Too bad they don’t make something to get people to stop bouncing their legs up and down. 😉 I had the “pleasure” of flying from Vancouver to Toronto (that’s about a 4.5 hour flight) with a young man seated behind me who proceeded to bounce his leg up and down and up and down for 15-20 minutes at a stretch. As he was a tall young man, that meant that his knee was pretty much up against the back of my seat, and so my seat jiggled the entire time too. Thankfully he fell asleep somewhere over Saskatchewan. 😉

1 06 2008
Rhonda

Or to stop kids from kicking the back of your seat! And when you politely ask the child to stop—even though you want to throttle it—the parent thinks you’re the devil incarnate.
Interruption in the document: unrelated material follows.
["N", 1.0, 0.3333, 0.2269], ["H", 0.3333, 1.0, 0.2478], ["H", 0.1667, 0.1667, 0.2478], ["H", 0.3333, 0.5, 0.2478], ["H", 0.5, 0.8333, 0.2478], ["H", 0.6667, 0.6667, 0.2478], ["H", 0.6667, 0.1667, 0.2478], ["H", 0.8333, 0.5, 0.2478], ["H", 0.0, 0.8333, 0.2478], ["H", 1.0, 0.3333, 0.2478], ["O", 0.5527, 0.8645, 0.6896], ["O", 0.6467, 0.5742, 0.7816], ["O", 0.827, 0.5675, 0.6696], ["O", 0.5716, 0.5081, 0.9616], ["Si", 0.5139, 0.6823, 0.8808], ["O", 0.8902, 0.6113, 0.6135], ["O", 0.1922, 0.7168, 0.8583], ["O", 0.178, 0.132, 0.7709], ["O", 0.206, 0.8372, 0.6116], ["O", 0.4332, 0.2728, 0.8658], ["O", 0.0327, 0.4923, 0.9626], ["Zr", 0.4155, 0.2188, 0.6893], ["Si", 0.353, 0.7917, 0.8497], ["O", 0.5152, 0.3583, 0.9162], ["Si", 0.0155, 0.4014, 0.7608], ["O", 0.3414, 0.169, 0.6125], ["Si", 0.764, 0.9505, 0.8562], ["Zr", 0.9888, 0.2431, 0.7067], ["O", 0.7892, 0.6379, 0.7362], ["Si", 0.3256, 0.9287, 0.9454], ["O", 0.7978, 0.8352, 0.7742], ["Si", 0.9165, 0.9098, 0.6325], ["O", 0.4965, 0.9743, 0.738], ["O", 0.8067, 0.2775, 0.8347], ["Si", 0.9203, 0.8575, 0.9432], ["O", 0.1064, 0.3244, 0.7659], ["O", 0.1625, 0.9173, 0.8786], ["O", 0.36, 0.8395, 0.6548], ["O", 0.9935, 0.2915, 0.8722], ["O", 0.9257, 0.7009, 0.7832], ["O", 0.5406, 0.7716, 0.6383], ["O", 0.7759, 0.5097, 0.9249], ["O", 0.2399, 0.182, 0.6605], ["O", 0.1662, 0.1378, 0.9019], ["O", 0.8258, 0.9139, 0.926], ["O", 0.4819, 0.5241, 0.8806], ["O", 0.8135, 0.8287, 0.6063], ["Si", 0.6256, 0.424, 0.942], ["Si", 0.5303, 0.409, 0.8846], ["O", 0.3155, 0.809, 0.9239], ["O", 0.6818, 0.3711, 0.8016], ["Si", 0.3369, 0.4759, 0.6892], ["O", 0.6608, 0.973, 0.778], ["O", 0.9825, 0.1062, 0.7344], ["Si", 0.8159, 0.4967, 0.8932], ["O", 0.691, 0.4877, 0.874], ["O", 0.3911, 0.7665, 0.7737], ["O", 0.646, 0.0353, 0.6494], ["Si", 0.1764, 0.0002, 0.9071], ["Zr", 0.086, 0.1826, 0.8699], ["O", 0.1965, 0.3045, 0.6144], ["O", 0.6365, 0.3109, 0.9612], ["O", 0.4689, 0.9916, 0.9622], ["O", 0.6055, 0.3336, 0.705], ["O", 0.2066, 0.5277, 0.9195], ["Si", 0.3266, 0.1591, 0.7824], ["Si", 0.0489, 0.157, 0.7651], ["Si", 0.2331, 0.7489, 0.6339], ["Si", 0.8049, 0.9897, 0.9533], ["Si", 0.7813, 0.9503, 0.7918], ["Si", 0.4934, 0.1704, 0.6247], ["O", 0.3318, 0.5256, 0.6578], ["O", 0.96, 0.6368, 0.8843], ["O", 0.4483, 0.9338, 0.8371], ["Si", 0.0135, 0.695, 0.8089], ["O", 0.1838, 0.3577, 0.6979], ["O", 0.9578, 0.9899, 0.9659], ["O", 0.8081, 0.3469, 0.8876], ["Si", 0.5242, 0.8832, 0.6582], ["O", 0.4478, 0.4213, 0.6912], ["O", 0.8359, 0.1428, 0.961], ["O", 0.6219, 0.3132, 0.6132], ["O", 0.224, 0.8152, 0.7433], ["Si", 0.3697, 0.2817, 0.8362], ["Si", 0.8138, 0.1101, 0.6462], ["Si", 0.828, 0.3809, 0.8097], ["O", 0.8885, 0.214, 0.6715], ["O", 0.4004, 0.6837, 0.8598], ["Si", 0.534, 0.8785, 0.7576], ["O", 0.8576, 0.7213, 0.9616], ["Zr", 0.6963, 0.5379, 0.7011], ["O", 0.3882, 0.6108, 0.7087], ["O", 0.4884, 0.4238, 0.8215], ["O", 0.4852, 0.0349, 0.6112], ["O", 0.9632, 0.8157, 0.6491], ["Si", 0.5495, 0.74, 0.7077], ["O", 0.3288, 0.0589, 0.7152], ["O", 0.1902, 0.8606, 0.9651], ["O", 0.3182, 0.6318, 0.9614], ["O", 0.6638, 0.8688, 0.9666], ["O", 0.4529, 0.3125, 0.7729], ["O", 0.9443, 0.5355, 0.8196], ["O", 0.1252, 0.5645, 0.7624], ["O", 0.085, 0.6533, 0.6494], ["Si", 0.3505, 0.9766, 0.74], ["O", 0.857, 0.1759, 0.6158], ["Si", 0.1587, 0.4759, 0.9512], ["O", 0.3324, 0.1521, 0.8156], ["Si", 0.5711, 0.4213, 0.7942], ["O", 0.889, 0.3466, 0.7826], ["O", 0.3152, 0.0396, 0.9249], ["Si", 0.3421, 0.681, 0.9276], ["O", 0.1728, 0.754, 0.7982], ["O", 0.0622, 0.0339, 0.6161], ["O", 0.0427, 0.8794, 0.9235], ["O", 0.7362, 0.9164, 0.8236], ["O", 0.9478, 0.3601, 0.7302], ["Si", 0.229, 0.7253, 0.7693], ["Si", 0.0763, 0.7624, 0.8654], ["O", 0.7407, 0.0767, 0.8686], ["Si", 0.4159, 0.6139, 0.6318], ["O", 0.4818, 0.7126, 0.9122], ["Si", 0.9358, 0.655, 0.6456], ["O", 0.4792, 0.5464, 0.612], ["O", 0.4814, 0.1633, 0.657], ["O", 0.2945, 0.6489, 0.616], ["O", 0.8582, 0.9889, 0.6507], ["O", 0.6668, 0.8041, 0.8722], ["O", 0.2262, 0.2811, 0.8415], ["O", 0.6476, 0.689, 0.694], ["O", 0.5893, 0.7959, 0.7386], ["O", 0.1709, 0.3472, 0.9625], ["Si", 0.833, 0.2484, 0.8662], ["O", 0.0152, 0.7804, 0.8361], ["Si", 0.2109, 0.1813, 0.6289], ["Si", 0.7912, 0.6892, 0.7673], ["O", 0.9279, 0.0016, 0.8605], ["O", 0.3565, 0.0438, 0.7698], ["O", 0.9336, 0.0894, 0.7895]]}, "structure_after_r2scan": {"lattice_angstrom": [[9.567, 5.524, 0.0], [-9.567, 5.524, 0.0], [0.0, 0.0, 48.615]], "sites_fractional": [["Ga", 0.9951, 0.5015, 0.5726], ["Ga", 0.1709, 0.8369, 0.5758], ["Ga", 0.002, 0.9998, 0.5766], ["Ga", 0.169, 0.3303, 0.5781], ["Ga", 0.3302, 0.6653, 0.5764], ["Ga", 0.3342, 0.1661, 0.5735], ["Ga", 0.4963, 0.5029, 0.5769], ["Ga", 0.6838, 0.8316, 0.5784], ["Ga", 0.5019, 0.0032, 0.576], ["Ga", 0.6633, 0.3331, 0.5773], ["Ga", 0.838, 0.6688, 0.5819], ["Ga", 0.8328, 0.1676, 0.5789], ["N", 0.1654, 0.666, 0.5633], ["N", 0.3348, 0.0003, 0.5617], ["N", 0.166, 0.165, 0.5627], ["N", 0.328, 0.4995, 0.5634], ["N", 0.5066, 0.8322, 0.5668], ["N", 0.4981, 0.3377, 0.5633], ["N", 0.6701, 0.6621, 0.5644], ["N", 0.8375, 0.0051, 0.564], ["N", 0.6707, 0.1693, 0.5636], ["N", 0.8286, 0.4982, 0.5635], ["N", 0.0013, 0.8325, 0.5647], ["N", 0.0023, 0.3352, 0.5656], ["Ga", 0.1671, 0.6672, 0.523], ["Ga", 0.3335, 0.0, 0.5226], ["Ga", 0.1661, 0.1662, 0.5232], ["Ga", 0.3325, 0.4994, 0.5237], ["Ga", 0.502, 0.8335, 0.5247], ["Ga", 0.5004, 0.3348, 0.5235], ["Ga", 0.6678, 0.6658, 0.5244], ["Ga", 0.8337, 0.0009, 0.524], ["Ga", 0.6679, 0.1676, 0.524], ["Ga", 0.831, 0.5001, 0.5236], ["Ga", 0.9992, 0.8325, 0.5244], ["Ga", 0.0003, 0.3323, 0.5242], ["N", 0.0, 0.5, 0.5105], ["N", 0.1667, 0.8333, 0.5105], ["N", 0.0, 0.0, 0.5105], ["N", 0.1667, 0.3333, 0.5105], ["N", 0.3333, 0.6667, 0.5105], ["N", 0.3333, 0.1667, 0.5105], ["N", 0.5, 0.5, 0.5105], ["N", 0.6667, 0.8333, 0.5105], ["N", 0.5, 0.0, 0.5105], ["N", 0.6667, 0.3333, 0.5105], ["N", 0.8333, 0.6667, 0.5105], ["N", 0.8333, 0.1667, 0.5105], ["Ga", 0.0, 0.5, 0.4703], ["Ga", 0.1667, 0.8333, 0.4703], ["Ga", 0.0, 0.0, 0.4703], ["Ga", 0.1667, 0.3333, 0.4703], ["Ga", 0.3333, 0.6667, 0.4703], ["Ga", 0.3333, 0.1667, 0.4703], ["Ga", 0.5, 0.5, 0.4703], ["Ga", 0.6667, 0.8333, 0.4703], ["Ga", 0.5, 0.0, 0.4703], ["Ga", 0.6667, 0.3333, 0.4703], ["Ga", 0.8333, 0.6667, 0.4703], ["Ga", 0.8333, 0.1667, 0.4703], ["N", 0.1667, 0.6667, 0.4571], ["N", 0.3333, 1.0, 0.4571], ["N", 0.1667, 0.1667, 0.4571], ["N", 0.3333, 0.5, 0.4571], ["N", 0.5, 0.8333, 0.4571], ["N", 0.5, 0.3333, 0.4571], ["N", 0.6667, 0.6667, 0.4571], ["N", 0.8333, 1.0, 0.4571], ["N", 0.6667, 0.1667, 0.4571], ["N", 0.8333, 0.5, 0.4571], ["N", 0.0, 0.8333, 0.4571], ["N", 1.0, 0.3333, 0.4571], ["Ga", 0.1667, 0.6667, 0.4169], ["Ga", 0.3333, 1.0, 0.4169], ["Ga", 0.1667, 0.1667, 0.4169], ["Ga", 0.3333, 0.5, 0.4169], ["Ga", 0.5, 0.8333, 0.4169], ["Ga", 0.5, 0.3333, 0.4169], ["Ga", 0.6667, 0.6667, 0.4169], ["Ga", 0.8333, 1.0, 0.4169], ["Ga", 0.6667, 0.1667, 0.4169], ["Ga", 0.8333, 0.5, 0.4169], ["Ga", 0.0, 0.8333, 0.4169], ["Ga", 1.0, 0.3333, 0.4169], ["N", 0.0, 0.5, 0.4037], ["N", 0.1667, 0.8333, 0.4037], ["N", 0.0, 0.0, 0.4037], ["N", 0.1667, 0.3333, 0.4037], ["N", 0.3333, 0.6667, 0.4037], ["N", 0.3333, 0.1667, 0.4037], ["N", 0.5, 0.5, 0.4037], ["N", 0.6667, 0.8333, 0.4037], ["N", 0.5, 0.0, 0.4037], ["N", 0.6667, 0.3333, 0.4037], ["N", 0.8333, 0.6667, 0.4037], ["N", 0.8333, 0.1667, 0.4037], ["Ga", 0.0, 0.5, 0.3634], ["Ga", 0.1667, 0.8333, 0.3634], ["Ga", 0.0, 0.0, 0.3634], ["Ga", 0.1667, 0.3333, 0.3634], ["Ga", 0.3333, 0.6667, 0.3634], ["Ga", 0.3333, 0.1667, 0.3634], ["Ga", 0.5, 0.5, 0.3634], ["Ga", 0.6667, 0.8333,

When I’m seated ready for take-off on a long haul flight (and everything’s long haul from Perth!) and see the family with two or three young kids just keep on walking down the aisle, I always breathe a sigh of relief… Try 15 hours with a child kicking your seat.

11 06 2008
Kirsty

OK, I know it’s *nowhere* near as bad, but try being the parent of the completely clueless toddler who has no idea why their parents are dragging themaround the world, and why those flight attendants want her to sit down *now* … and she doesn’t want to, and she’s kicking the seat in front of her. I have been both appalled and almost wished the person in front would scold her – it might have more of an impression than a parent, because that’s the *first* person a child will ignore. Little varmints. 😉

11 06 2008
Rhonda

Actually, I’m much more forgiving of the toddlers as they don’t know. It’s the 6 to 10 year olds that REALLY annoy me as they *should* know.